• _Exercise_: Set out exactly every line of the entries below, starting at the line that holds "r2SCAN predicts that ordered" and stopping after the line that holds "DFT-LDA predicts that".
------ Provided entries ------
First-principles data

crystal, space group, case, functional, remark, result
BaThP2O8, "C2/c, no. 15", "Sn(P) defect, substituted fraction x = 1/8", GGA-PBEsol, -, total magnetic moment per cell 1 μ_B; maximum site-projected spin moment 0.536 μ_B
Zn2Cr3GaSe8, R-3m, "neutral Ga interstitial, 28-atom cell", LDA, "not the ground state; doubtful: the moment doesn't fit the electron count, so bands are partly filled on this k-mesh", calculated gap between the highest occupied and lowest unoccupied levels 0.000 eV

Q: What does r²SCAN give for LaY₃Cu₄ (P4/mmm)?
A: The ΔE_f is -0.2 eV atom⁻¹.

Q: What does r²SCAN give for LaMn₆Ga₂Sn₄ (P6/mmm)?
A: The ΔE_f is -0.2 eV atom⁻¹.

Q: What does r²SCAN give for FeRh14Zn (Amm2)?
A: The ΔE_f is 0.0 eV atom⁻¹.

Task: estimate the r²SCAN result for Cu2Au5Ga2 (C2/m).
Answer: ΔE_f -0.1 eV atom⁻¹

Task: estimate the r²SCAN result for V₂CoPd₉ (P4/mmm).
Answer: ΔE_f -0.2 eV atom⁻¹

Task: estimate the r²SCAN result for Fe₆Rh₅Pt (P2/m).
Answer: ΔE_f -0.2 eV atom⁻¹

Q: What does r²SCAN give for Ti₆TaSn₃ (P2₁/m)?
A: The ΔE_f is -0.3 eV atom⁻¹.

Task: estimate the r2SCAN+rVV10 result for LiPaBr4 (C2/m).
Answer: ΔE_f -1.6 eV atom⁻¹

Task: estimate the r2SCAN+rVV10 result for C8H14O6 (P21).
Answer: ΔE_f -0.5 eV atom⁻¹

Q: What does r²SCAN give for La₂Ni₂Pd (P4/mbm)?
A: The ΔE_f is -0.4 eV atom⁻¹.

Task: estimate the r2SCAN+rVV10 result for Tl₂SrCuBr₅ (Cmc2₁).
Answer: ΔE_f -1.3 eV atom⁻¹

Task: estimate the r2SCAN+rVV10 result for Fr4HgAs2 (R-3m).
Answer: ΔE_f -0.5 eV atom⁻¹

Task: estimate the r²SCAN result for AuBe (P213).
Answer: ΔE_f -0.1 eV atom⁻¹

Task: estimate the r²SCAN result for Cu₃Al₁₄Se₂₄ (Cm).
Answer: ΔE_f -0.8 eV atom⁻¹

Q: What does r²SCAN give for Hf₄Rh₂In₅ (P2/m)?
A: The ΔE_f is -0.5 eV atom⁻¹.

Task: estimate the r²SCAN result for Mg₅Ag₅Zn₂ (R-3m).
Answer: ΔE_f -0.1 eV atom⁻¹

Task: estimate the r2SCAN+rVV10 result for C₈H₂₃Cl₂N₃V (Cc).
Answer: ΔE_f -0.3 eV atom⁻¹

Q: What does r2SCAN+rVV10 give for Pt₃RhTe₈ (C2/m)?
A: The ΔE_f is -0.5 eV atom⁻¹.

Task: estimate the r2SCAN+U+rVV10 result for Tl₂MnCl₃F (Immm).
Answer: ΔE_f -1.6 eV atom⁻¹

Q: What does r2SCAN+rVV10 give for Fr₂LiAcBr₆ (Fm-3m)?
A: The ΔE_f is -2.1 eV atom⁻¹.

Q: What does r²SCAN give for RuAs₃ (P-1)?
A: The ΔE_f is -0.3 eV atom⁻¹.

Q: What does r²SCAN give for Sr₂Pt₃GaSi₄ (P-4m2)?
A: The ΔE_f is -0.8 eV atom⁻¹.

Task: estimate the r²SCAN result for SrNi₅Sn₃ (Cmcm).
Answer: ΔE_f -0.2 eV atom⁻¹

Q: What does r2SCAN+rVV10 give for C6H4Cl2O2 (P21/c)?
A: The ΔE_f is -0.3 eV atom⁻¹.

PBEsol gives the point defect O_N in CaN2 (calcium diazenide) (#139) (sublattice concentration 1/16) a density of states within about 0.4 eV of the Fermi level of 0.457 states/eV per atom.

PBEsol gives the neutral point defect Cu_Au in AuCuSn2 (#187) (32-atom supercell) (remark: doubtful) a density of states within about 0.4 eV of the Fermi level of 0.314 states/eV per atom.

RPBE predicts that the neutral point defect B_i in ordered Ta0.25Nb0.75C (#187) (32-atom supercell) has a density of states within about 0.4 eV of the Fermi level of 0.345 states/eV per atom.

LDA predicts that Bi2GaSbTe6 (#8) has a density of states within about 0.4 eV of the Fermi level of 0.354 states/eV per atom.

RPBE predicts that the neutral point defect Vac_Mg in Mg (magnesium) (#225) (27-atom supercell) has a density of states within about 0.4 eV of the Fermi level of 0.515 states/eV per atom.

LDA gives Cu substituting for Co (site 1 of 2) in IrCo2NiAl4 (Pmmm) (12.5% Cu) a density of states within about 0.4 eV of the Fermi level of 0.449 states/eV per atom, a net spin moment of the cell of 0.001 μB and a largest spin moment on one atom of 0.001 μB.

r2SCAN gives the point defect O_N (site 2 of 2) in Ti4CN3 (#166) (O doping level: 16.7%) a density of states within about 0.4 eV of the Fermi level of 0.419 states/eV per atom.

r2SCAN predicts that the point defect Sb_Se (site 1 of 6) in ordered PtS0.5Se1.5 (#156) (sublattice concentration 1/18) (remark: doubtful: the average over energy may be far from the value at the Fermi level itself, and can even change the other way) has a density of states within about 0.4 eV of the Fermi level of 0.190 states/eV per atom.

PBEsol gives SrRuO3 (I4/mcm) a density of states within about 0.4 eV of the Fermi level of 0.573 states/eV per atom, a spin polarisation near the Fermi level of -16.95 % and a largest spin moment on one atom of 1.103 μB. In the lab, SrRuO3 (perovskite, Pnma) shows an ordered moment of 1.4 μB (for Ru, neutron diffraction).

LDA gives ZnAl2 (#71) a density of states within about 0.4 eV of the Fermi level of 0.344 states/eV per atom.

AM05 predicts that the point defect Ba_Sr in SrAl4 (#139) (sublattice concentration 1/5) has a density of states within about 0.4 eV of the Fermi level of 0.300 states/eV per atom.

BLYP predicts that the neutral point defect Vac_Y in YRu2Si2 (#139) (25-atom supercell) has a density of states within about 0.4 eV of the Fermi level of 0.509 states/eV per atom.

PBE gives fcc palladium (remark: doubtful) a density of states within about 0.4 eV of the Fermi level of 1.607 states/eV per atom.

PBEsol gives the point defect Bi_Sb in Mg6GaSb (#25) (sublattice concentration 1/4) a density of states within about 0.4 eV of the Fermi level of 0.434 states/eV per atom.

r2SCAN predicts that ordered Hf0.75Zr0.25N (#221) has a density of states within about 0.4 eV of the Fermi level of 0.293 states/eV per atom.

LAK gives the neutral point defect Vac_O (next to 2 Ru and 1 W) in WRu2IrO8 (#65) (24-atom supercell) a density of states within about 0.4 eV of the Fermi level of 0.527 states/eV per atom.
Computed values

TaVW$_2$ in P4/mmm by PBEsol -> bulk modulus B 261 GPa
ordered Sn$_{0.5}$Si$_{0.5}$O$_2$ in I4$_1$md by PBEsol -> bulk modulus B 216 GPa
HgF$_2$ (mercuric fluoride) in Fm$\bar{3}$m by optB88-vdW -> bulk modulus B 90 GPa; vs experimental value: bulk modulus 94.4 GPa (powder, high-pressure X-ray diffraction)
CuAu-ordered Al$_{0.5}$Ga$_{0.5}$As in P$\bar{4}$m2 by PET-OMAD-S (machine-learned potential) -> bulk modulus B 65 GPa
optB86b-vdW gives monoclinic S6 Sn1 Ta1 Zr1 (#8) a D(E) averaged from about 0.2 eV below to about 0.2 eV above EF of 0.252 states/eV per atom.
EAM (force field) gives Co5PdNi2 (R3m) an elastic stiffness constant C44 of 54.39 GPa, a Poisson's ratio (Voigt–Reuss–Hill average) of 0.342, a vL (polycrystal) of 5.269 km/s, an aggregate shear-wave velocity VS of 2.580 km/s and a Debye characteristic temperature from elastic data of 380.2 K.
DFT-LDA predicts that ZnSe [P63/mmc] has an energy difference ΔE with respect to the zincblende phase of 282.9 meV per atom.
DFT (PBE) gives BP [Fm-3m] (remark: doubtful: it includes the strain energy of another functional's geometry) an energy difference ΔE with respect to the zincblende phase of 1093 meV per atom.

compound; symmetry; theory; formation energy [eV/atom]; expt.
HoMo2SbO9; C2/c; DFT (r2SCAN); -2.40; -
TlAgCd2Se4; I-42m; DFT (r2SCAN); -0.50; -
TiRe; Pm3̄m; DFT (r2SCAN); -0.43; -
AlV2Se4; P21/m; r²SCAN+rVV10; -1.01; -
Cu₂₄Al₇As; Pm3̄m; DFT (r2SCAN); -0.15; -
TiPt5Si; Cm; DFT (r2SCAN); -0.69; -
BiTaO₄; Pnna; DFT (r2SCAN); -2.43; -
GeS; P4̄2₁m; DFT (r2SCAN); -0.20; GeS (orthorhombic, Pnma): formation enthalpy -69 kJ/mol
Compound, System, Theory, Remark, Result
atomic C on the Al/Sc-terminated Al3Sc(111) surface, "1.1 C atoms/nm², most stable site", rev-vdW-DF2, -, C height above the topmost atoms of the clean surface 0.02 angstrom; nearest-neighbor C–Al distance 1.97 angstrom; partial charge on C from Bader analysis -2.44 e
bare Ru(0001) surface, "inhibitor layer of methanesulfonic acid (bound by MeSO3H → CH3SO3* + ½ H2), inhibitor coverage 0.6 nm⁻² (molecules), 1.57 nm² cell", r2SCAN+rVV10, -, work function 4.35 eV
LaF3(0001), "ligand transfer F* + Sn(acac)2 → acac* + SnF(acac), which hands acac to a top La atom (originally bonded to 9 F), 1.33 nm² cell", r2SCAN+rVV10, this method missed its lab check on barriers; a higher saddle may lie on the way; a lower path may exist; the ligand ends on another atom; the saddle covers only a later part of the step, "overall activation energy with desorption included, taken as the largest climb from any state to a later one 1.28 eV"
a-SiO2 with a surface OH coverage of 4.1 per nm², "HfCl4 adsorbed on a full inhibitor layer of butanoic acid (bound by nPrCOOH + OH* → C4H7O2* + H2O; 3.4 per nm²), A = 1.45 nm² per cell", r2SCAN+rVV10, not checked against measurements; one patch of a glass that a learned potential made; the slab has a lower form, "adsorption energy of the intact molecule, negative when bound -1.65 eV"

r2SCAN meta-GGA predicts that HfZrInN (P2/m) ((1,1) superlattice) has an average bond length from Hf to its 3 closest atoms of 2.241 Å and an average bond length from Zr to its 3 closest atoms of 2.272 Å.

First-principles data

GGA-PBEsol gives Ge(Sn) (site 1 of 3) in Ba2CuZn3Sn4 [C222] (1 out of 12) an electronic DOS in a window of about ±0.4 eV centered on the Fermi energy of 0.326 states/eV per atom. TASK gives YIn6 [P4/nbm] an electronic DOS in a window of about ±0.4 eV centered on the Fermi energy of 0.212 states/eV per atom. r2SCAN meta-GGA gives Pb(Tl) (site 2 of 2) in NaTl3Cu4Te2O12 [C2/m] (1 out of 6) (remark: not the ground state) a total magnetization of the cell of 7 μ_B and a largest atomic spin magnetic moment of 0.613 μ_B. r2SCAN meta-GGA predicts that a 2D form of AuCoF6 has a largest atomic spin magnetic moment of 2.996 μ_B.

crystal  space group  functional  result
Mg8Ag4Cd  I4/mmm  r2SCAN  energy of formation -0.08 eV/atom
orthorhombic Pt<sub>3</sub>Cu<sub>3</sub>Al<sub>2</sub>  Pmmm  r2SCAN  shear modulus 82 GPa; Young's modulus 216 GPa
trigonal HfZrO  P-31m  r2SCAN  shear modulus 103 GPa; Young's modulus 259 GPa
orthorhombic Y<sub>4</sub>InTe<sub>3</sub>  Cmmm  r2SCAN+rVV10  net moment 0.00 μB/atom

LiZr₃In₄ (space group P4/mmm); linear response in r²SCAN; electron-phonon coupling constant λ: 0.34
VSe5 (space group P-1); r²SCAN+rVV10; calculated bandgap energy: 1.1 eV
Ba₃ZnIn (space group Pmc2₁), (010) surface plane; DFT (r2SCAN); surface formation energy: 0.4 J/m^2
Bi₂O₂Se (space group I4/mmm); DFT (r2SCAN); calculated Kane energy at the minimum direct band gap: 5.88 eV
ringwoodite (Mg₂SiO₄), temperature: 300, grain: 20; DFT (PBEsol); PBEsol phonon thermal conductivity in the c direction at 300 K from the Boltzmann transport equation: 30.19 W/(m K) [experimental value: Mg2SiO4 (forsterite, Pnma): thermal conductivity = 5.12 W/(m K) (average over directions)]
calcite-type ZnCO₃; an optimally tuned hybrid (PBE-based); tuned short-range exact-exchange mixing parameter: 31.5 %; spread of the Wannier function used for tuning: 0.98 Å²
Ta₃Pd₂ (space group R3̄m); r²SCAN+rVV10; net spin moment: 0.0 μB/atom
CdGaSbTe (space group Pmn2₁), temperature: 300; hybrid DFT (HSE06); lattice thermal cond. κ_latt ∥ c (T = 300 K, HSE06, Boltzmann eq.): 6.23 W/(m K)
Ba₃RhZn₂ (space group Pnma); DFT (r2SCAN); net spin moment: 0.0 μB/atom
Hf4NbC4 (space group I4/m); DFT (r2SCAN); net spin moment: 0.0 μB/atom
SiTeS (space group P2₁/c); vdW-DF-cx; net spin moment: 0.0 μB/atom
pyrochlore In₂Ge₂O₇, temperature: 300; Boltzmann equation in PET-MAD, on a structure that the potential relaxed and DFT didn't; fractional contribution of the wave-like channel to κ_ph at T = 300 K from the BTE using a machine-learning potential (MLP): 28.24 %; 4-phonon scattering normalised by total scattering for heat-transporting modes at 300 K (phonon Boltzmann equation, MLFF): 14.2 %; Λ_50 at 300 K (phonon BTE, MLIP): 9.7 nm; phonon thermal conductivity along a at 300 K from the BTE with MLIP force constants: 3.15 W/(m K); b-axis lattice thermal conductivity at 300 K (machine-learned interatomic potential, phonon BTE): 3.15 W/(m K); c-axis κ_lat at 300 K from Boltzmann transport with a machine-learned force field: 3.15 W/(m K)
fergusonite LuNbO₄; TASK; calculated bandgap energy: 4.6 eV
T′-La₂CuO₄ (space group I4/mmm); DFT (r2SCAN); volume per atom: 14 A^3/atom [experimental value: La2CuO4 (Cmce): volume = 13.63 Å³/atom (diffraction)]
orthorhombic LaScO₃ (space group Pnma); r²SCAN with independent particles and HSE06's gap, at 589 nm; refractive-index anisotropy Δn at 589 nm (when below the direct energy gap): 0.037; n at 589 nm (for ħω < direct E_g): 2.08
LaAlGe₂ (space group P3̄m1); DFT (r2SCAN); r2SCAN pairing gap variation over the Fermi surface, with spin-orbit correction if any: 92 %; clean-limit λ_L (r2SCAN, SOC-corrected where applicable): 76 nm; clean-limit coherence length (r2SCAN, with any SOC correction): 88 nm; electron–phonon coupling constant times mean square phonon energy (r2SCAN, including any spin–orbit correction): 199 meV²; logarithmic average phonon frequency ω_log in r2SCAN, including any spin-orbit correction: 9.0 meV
------
• _Written response_:
r2SCAN predicts that ordered Hf0.75Zr0.25N (#221) has a density of states within about 0.4 eV of the Fermi level of 0.293 states/eV per atom.

LAK gives the neutral point defect Vac_O (next to 2 Ru and 1 W) in WRu2IrO8 (#65) (24-atom supercell) a density of states within about 0.4 eV of the Fermi level of 0.527 states/eV per atom.
Computed values

TaVW$_2$ in P4/mmm by PBEsol -> bulk modulus B 261 GPa
ordered Sn$_{0.5}$Si$_{0.5}$O$_2$ in I4$_1$md by PBEsol -> bulk modulus B 216 GPa
HgF$_2$ (mercuric fluoride) in Fm$\bar{3}$m by optB88-vdW -> bulk modulus B 90 GPa; vs experimental value: bulk modulus 94.4 GPa (powder, high-pressure X-ray diffraction)
CuAu-ordered Al$_{0.5}$Ga$_{0.5}$As in P$\bar{4}$m2 by PET-OMAD-S (machine-learned potential) -> bulk modulus B 65 GPa
optB86b-vdW gives monoclinic S6 Sn1 Ta1 Zr1 (#8) a D(E) averaged from about 0.2 eV below to about 0.2 eV above EF of 0.252 states/eV per atom.
EAM (force field) gives Co5PdNi2 (R3m) an elastic stiffness constant C44 of 54.39 GPa, a Poisson's ratio (Voigt–Reuss–Hill average) of 0.342, a vL (polycrystal) of 5.269 km/s, an aggregate shear-wave velocity VS of 2.580 km/s and a Debye characteristic temperature from elastic data of 380.2 K.
DFT-LDA predicts that ZnSe [P63/mmc] has an energy difference ΔE with respect to the zincblende phase of 282.9 meV per atom.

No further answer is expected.